**TEXT PASSAGE**
------------------------------------------------------------

Monday, August 12, 2013

The Wild Wild West! 8-10-2013

Since we cancelled our travel plans for the weekend, a trip to Montague seemed like an obvious thing! We set the alarm for roughly 4:40 AM and planned on getting there bright and early. Well, it took a while to actually get going but we were on the road well before 7 AM, with high hopes. For some strange reason, we both felt very confident that this would be our day.  A planned post-Montague trip to Windsor MA helped to keep us excited!

We got to Montague before 9 and had to maneuver through some treacherous puddles to get to the parking spot. Having rained the night before, we knew there would be some standing water... our first time here was a wet nightmare... not a wet dream at all.

So, we headed to our spots. Things took a down-turn right away when the resident Ringneck was not at home. Oh well, perhaps he was eaten by the Racers we hear so much about, but never see. Nothing turned up in the first two alcoves, except for the food of the snakes we were looking for... a young American Toad.
Check out those parotid glands!

Andrea found this burrow, which caused us much excitement!
Possible Hognose burrow? It's possible, but we think it is a Cicada Killer Wasp's doing. (A Google Image Search leads me to believe that.)

Some of the mud puddles provided us with a few firsts for this place... a Bullfrog!

Toads (which I think were all American, despite some fairly unspeckled bellies on a few) kept popping up, which is what we like to see!

We explored the place a little more, and actually found the brook that runs through this rather arid landscape. But we still were striking out on our target species... Hognosed Snakes, Box Turtles and Spadefoot Toads. (After remembering about ground nesting wasps, I stopped sticking my fingers and digging into holes in the sand...)

Mud puddles were providing us with our only thrills. Here's another first, a Green Frog.

And a couple of more young Bulls...

------------------------------------------------------------

**WHAT TO WORK ON**
According to the blog post about the trip to Montague, for what time was the alarm set?

------------------------------------------------------------

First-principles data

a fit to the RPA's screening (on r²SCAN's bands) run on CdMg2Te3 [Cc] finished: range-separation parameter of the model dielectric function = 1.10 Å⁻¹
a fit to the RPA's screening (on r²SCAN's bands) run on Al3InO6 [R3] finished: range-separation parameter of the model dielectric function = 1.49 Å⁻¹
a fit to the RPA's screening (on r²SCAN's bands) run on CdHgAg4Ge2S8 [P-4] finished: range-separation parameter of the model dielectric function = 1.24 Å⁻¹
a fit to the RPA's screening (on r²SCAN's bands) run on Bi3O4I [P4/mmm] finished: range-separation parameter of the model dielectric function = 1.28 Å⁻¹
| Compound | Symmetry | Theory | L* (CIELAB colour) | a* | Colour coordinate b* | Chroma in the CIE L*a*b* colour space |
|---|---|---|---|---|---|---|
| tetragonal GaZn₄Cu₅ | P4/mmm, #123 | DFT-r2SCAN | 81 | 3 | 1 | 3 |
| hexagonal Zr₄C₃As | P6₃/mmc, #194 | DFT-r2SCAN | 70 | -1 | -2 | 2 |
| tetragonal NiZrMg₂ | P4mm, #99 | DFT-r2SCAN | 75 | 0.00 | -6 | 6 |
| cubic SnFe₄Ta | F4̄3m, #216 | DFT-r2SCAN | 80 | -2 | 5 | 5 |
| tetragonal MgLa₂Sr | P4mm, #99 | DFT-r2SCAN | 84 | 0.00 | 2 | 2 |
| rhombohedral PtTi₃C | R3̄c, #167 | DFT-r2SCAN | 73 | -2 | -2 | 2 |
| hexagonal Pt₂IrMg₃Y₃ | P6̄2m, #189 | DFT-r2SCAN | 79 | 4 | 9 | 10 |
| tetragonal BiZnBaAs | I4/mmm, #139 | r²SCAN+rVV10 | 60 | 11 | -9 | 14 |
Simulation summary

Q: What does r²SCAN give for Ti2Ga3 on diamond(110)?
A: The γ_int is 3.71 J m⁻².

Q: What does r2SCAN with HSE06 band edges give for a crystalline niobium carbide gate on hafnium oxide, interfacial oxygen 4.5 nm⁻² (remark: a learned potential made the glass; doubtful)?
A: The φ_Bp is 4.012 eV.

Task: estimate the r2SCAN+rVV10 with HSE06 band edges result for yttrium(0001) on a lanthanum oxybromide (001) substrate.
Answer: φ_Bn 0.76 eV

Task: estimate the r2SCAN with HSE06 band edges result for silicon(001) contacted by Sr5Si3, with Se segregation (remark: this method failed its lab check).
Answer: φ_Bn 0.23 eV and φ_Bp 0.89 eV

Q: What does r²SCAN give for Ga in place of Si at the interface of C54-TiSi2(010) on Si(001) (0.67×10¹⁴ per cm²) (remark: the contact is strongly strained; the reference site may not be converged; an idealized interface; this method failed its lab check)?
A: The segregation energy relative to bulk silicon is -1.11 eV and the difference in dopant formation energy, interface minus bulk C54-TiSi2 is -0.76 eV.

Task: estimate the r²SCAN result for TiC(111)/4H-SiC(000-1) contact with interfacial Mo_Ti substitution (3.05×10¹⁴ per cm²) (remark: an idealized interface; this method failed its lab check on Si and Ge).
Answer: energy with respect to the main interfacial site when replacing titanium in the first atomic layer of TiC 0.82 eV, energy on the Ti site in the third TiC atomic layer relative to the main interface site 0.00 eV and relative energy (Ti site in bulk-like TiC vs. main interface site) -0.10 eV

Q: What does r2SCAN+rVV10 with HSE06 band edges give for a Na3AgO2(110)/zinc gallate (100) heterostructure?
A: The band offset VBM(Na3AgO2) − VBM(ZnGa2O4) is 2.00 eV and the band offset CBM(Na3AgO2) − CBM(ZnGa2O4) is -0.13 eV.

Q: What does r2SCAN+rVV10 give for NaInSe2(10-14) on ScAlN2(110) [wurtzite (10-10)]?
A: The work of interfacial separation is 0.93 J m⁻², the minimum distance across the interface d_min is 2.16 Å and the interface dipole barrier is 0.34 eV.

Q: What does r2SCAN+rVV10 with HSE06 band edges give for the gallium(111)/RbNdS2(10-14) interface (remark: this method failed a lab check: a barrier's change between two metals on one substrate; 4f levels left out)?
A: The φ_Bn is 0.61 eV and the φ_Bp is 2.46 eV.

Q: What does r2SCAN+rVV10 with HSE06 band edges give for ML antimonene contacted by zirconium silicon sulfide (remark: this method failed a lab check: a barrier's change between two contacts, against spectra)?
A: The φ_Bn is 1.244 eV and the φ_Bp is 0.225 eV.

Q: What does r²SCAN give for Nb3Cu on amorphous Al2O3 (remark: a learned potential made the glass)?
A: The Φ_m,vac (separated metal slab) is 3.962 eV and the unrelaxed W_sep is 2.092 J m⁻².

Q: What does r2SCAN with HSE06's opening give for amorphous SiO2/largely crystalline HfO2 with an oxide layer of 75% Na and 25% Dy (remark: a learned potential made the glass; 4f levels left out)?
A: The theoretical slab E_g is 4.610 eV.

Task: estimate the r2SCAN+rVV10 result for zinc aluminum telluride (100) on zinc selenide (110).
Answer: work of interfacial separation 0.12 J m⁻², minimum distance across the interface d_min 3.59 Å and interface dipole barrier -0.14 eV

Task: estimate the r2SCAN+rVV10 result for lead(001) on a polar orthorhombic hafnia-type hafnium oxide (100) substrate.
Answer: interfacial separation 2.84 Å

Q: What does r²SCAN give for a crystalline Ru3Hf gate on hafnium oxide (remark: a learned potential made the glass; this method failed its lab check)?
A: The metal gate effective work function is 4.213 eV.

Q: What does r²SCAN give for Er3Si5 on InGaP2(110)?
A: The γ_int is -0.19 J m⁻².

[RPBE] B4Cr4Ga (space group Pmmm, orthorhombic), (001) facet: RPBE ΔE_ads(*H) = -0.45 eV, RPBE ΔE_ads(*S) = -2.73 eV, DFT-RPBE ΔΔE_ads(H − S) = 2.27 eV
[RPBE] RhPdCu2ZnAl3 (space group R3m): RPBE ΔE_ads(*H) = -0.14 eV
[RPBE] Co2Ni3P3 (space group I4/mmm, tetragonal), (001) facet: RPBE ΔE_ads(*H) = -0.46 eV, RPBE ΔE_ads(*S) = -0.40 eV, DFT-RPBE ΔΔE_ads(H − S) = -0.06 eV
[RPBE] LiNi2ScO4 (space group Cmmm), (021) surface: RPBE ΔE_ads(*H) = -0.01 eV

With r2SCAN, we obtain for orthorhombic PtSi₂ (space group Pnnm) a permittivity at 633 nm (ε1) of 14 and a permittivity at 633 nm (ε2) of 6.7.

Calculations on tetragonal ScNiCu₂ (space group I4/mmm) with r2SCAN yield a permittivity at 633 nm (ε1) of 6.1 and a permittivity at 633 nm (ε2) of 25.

------------------------------------------------------------

**WRITTEN SOLUTION**
Roughly 4:40 AM.